In 1986, Bruce Nauman drafted a plan for a videotape (Circle of Death? Death by Mob Violence) in which six figures, grouped in a circle, beat a victim to death. This project was meant to transform the restrained violence of his South American pieces (South American Triangle, South American Circle, and South America Square, all 1984) into a direct, desublimated form. The analogy between the video project and the earlier pieces lies in the pressure discharging in the field of tension between periphery and center, whereby the center becomes the vanishing point of the external energy.

Nauman’s latest work, Carousel, 1988, reverses this process. Cast-aluminum replicas of skinned animals—a bear, a lynx, a stag, and coyotes—are suspended from the cantilevers of a guide machine (on which normally horses warm down after being ridden). Relentlessly dragged along the floor, the carcasses leave circular trails, while the room resonates with the clattering of their metallic bodies. A glance back at Circle of Death . . . reveals that outside and inside, center and periphery, are complementary pairs for Nauman.
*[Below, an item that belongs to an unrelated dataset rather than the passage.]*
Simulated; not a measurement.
{"formula": "Sr2Pt4BiAs3", "space_group": "P-4m2", "property": "relaxed structure and formation energy", "method": {"name": "r²SCAN", "program": "dft", "known_error": "On compounds other than oxides and halides in our tests, it missed measured formation enthalpies by 0.06 eV per atom and volumes by 1.6% on average. Its competing phases and elements may have used any of our builds. Put on one zero, their energies agreed within 0.13 meV per atom in nine of ten, but about one magnetic run in fifty ended in another state."}, "notes": ["A learned potential took the relaxation's first steps, and DFT finished it. No distortion of lower symmetry was looked for, except any that an order of spins or orbitals brings, so the crystal may be unstable against one.", "The values with spin–orbit coupling rest on a further run, with no atom moved. All the others leave it out. In our tests on four compounds of Pb, formation energies lay 0.12 eV per atom below measured enthalpies on average without the coupling, and 0.03 below with it.", "The hull is built from a list of measured and predicted phases of these elements, in the same method. Most of those were relaxed by a learned potential and then loosely by DFT, which in a few left the potential's cell as it was.", "In our tests the cohesive energies of 22 transition metals missed by 0.4 eV per atom on average, and a compound carries its elements' errors in proportion.", "Without spin–orbit coupling, which lowers free atoms of Tl, Pb, Bi and Po, the cohesive energy is too high.", "The states at the Fermi level are averaged over about 0.1 eV.", "A label such as Pt1 counts that element's sites, in the structure's order.", "Our list of phases has no other structure of this formula, so none was compared."], "values": {"formation_energy_eV_per_atom": -0.734, "energy_above_hull_meV_per_atom": 130, "cohesive_energy_eV_per_atom": 4.45, "band_gap_eV": 0.0, "states_at_fermi_level_per_eV_per_atom": 0.47, "unenhanced_sommerfeld_coefficient_mJ_per_K2_per_mol_of_atoms": 1.1, "density_g_per_cm3": 10.8, "volume_Å3_per_atom": 21.35, "magnetic_order": "none", "formation_energy_with_spin_orbit_eV_per_atom": -0.695, "band_gap_with_spin_orbit_eV": 0.0, "states_at_fermi_level_with_spin_orbit_per_eV_per_atom": 0.46, "dimensions_of_bonding": 3, "is_polar": false, "nearest_neighbours_Å": {"Pt–As": 2.43, "Pt–Bi": 2.73, "Sr–Pt": 3.34}, "neighbours": {"Sr": "8 Pt (4 at 3.34 and 4 at 3.43 Å), 6 As (4 at 3.42 and 2 at 3.57 Å) and 2 Bi at 3.57 Å [1 more As at 3.71 Å]", "Pt1 and Pt2": "4 As at 2.59 Å, 4 Pt at 3.20 Å and 4 Sr at 3.34 Å [PtAs₄ tetrahedron, angles 104 to 122°]", "Pt3": "3 As (1 at 2.43 and 2 at 2.73 Å), 2 Bi at 2.73 Å and 4 Sr at 3.43 Å", "Bi": "4 Pt at 2.73 Å, 4 As at 3.20 Å and 4 Sr at 3.57 Å", "As1": "4 Pt at 2.73 Å, 4 Bi at 3.20 Å and 4 Sr at 3.57 Å [distorted AsPt₄Bi₄Sr₄ cuboctahedron]", "As2": "5 Pt (1 at 2.43 and 4 at 2.59 Å) and 4 Sr at 3.42 Å"}, "lowest_mixture_of_other_formulas": [{"formula": "SrPtAs", "space_group": "I4_1md", "share_of_atoms": 0.5, "formation_energy_eV_per_atom": -1.164, "structure_is_from": "Alexandria"}, {"formula": "SrPt4As6", "space_group": "C2/c", "share_of_atoms": 0.233, "formation_energy_eV_per_atom": -0.769, "structure_is_from": "the Materials Project"}, {"formula": "PtBi", "space_group": "P6_3/mmc", "share_of_atoms": 0.2, "formation_energy_eV_per_atom": -0.277, "structure_is_from": "the Materials Project"}, {"formula": "Sr2Pt8As", "space_group": "Amm2", "share_of_atoms": 0.067, "formation_energy_eV_per_atom": -0.712, "structure_is_by_analogy": true}], "energy_above_that_mixture_meV_per_atom": 130}, "structure": {"cell": {"a": 4.525, "c": 10.43}, "sites": [["Sr", "2g", 0, 0.5, 0.2356], ["Pt", "1a", 0, 0, 0], ["Pt", "1b", 0.5, 0.5, 0], ["Pt", "2g", 0, 0.5, 0.6467], ["Bi", "1c", 0.5, 0.5, 0.5], ["As", "1d", 0, 0, 0.5], ["As", "2g", 0, 0.5, 0.88]], "relaxed_in": "r²SCAN", "before_relaxation": {"source": "a calculated one from the Alexandria database", "space_group": "P-4m2", "cell": {"a": 4.522, "c": 10.696}, "sites": [["Sr", "2g", 0, 0.5, 0.2342], ["Pt", "1a", 0, 0, 0], ["Pt", "1b", 0.5, 0.5, 0], ["Pt", "2g", 0, 0.5, 0.6496], ["Bi", "1c", 0.5, 0.5, 0.5], ["As", "1d", 0, 0, 0.5], ["As", "2g", 0, 0.5, 0.8793]]}}, "notes_on_the_results": {"notes": ["Through its 6 As, Sr shares faces with 2 Sr, edges with 2 Sr, 9 Pt and 2 Bi, and corners with 8 Sr (Sr–As–Sr 127 to 139°), 10 Pt and 4 Bi. Through their 4 As, Pt1 and Pt2 each share edges with 4 Sr and 4 Pt, and corners with 8 Sr and 8 Pt (Pt–As–Pt 119 to 122°). Through its 3 As, Pt3 shares edges with 5 Sr and 2 Bi, and corners with 2 Sr, 10 Pt (Pt–As–Pt 108 to 119°) and 4 Bi. Through its 4 As, Bi shares edges with 4 Sr, 4 Pt and 4 Bi, and corners with 8 Sr, 8 Pt and 4 Bi (Bi–As–Bi 180°).", "The formation energy is relative to fcc Sr (ferromagnetic in r²SCAN, unlike the real metal; the moments lower that metal by about 8 meV per Sr atom), fcc Pt, rhombohedral Bi and black As (not its usual form).", "No lower state came from starting with parallel or opposed spins."]}, "run_times": {"relaxation_and_ground_state": ["The learned potential PET-MAD, first guess at the structure, which DFT may not use (10 atoms): 10 s on 4 vCPUs (Intel Xeon).", "r²SCAN single point, 8 runs: from 16 s (10 atoms, 75 k-points, spin-polarised) to 46 s (20 atoms, 72 k-points, spin-polarised, light settings) on 4 vCPUs, summing to 3.7 min.", "r²SCAN single point, 2 runs (20 atoms, 72 k-points, spin-polarised, light settings): 14 to 38 s each on 16 vCPUs (AMD EPYC).", "r²SCAN relaxation (10 atoms, 196 k-points, 6 steps): 14 s on 16 vCPUs (AMD EPYC).", "r²SCAN single point with band energies (10 atoms, 216 k-points, bands at 121 k-points): 16 s on 16 vCPUs (Intel Xeon).", "r²SCAN single point with density of states (10 atoms, 147 k-points, 1,176-point k-mesh for the density of states): 12 s on 16 vCPUs (AMD EPYC).", "r²SCAN+SOC single point with density of states (10 atoms, 147 k-points, 1,176-point k-mesh for the density of states): 51 s on 16 vCPUs (AMD EPYC).", "Together these used 54 vCPU-minutes."]}}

As a result, the excessive and merciless violence, demonstrated in Carousel as an insane piece of showmanship, is not limited to animals. The mutilated shapes in the piece are paradigms of disfigurement. It is no accident that the base of the machine is in the form of a swastika.

The counterpoint to this piece seems to be the video work Green Horses, 1987–88, in which two monitors show a horseman riding across a vast domain. The second monitor repeats the image on the first one, but upside down, in different colors, and with a phase displacement. The images of both monitors are projected alternately on the wall. The horse initially gallops in small circles, thereby keeping the viewer on the outside. The scene eventually changes: the viewer is drawn inside the now-larger circle, becoming its center. The viewer is virtually transformed into the filmmaker, the instrument controlling the movements of the horse and its rider. This alters the seemingly contrapuntal relationship to Carousel: the spectator becomes the pivot of a prescribed motion, turning into a “guide machine.” In regard to Cones/Cojones, 1974, a work made of concentric circles, Nauman has written: “Everything is finite, everything is closed, nothing touches anything else.” In the circular motion of Green Horses, the vastness of the countryside becomes a closed space.

The next piece in the exhibition, Doppelgänger/UFO, 1988, revises the perspective again. A cassette recorder is attached to each end of a metal girder, which slowly revolves in a circle. In order to make out the dialogue produced by the out-of-sync recorders, the viewer/listener has to follow the circular motion. The audience becomes part of the periphery of the work, while the center steers its movement. As soon as one refuses to go along with the work, one must step outside it in order to avoid being injured by the moving girder. The dialectic whereby the viewer becomes the object of the work is most pronounced in Learned Helplessness in Rats, 1987–88. We see a kind of setup for a scientific experiment: a constructed maze inside a transparent Plexiglas container. The two ends of the labyrinth, in a mirror-image correspondence, each lead to a monitor. The two monitors alternately produce three different sequences: the image of a rat trying to get through the maze; a percussionist banging out a nerve-wracking rhythm; and, finally, the experimental setup, which is photographed from above by a video camera.

The continual alternation of these sequences evokes a ghostly shift between fiction and reality, especially since the spectator appears in the video images when he stands near the setup. These images are projected on a grand scale onto the wall, and the atmosphere is that of a bizarre laboratory. In this way, the viewer feels psychologically menaced, a condition that parallels that of the imaginary rat. The same may be said about all the pieces in this exhibition. No standpoint is possible outside the events; only the perspectives change. We move in closed circles.

Martin Hentschel

Translated from the German by Joachim Neugroschel.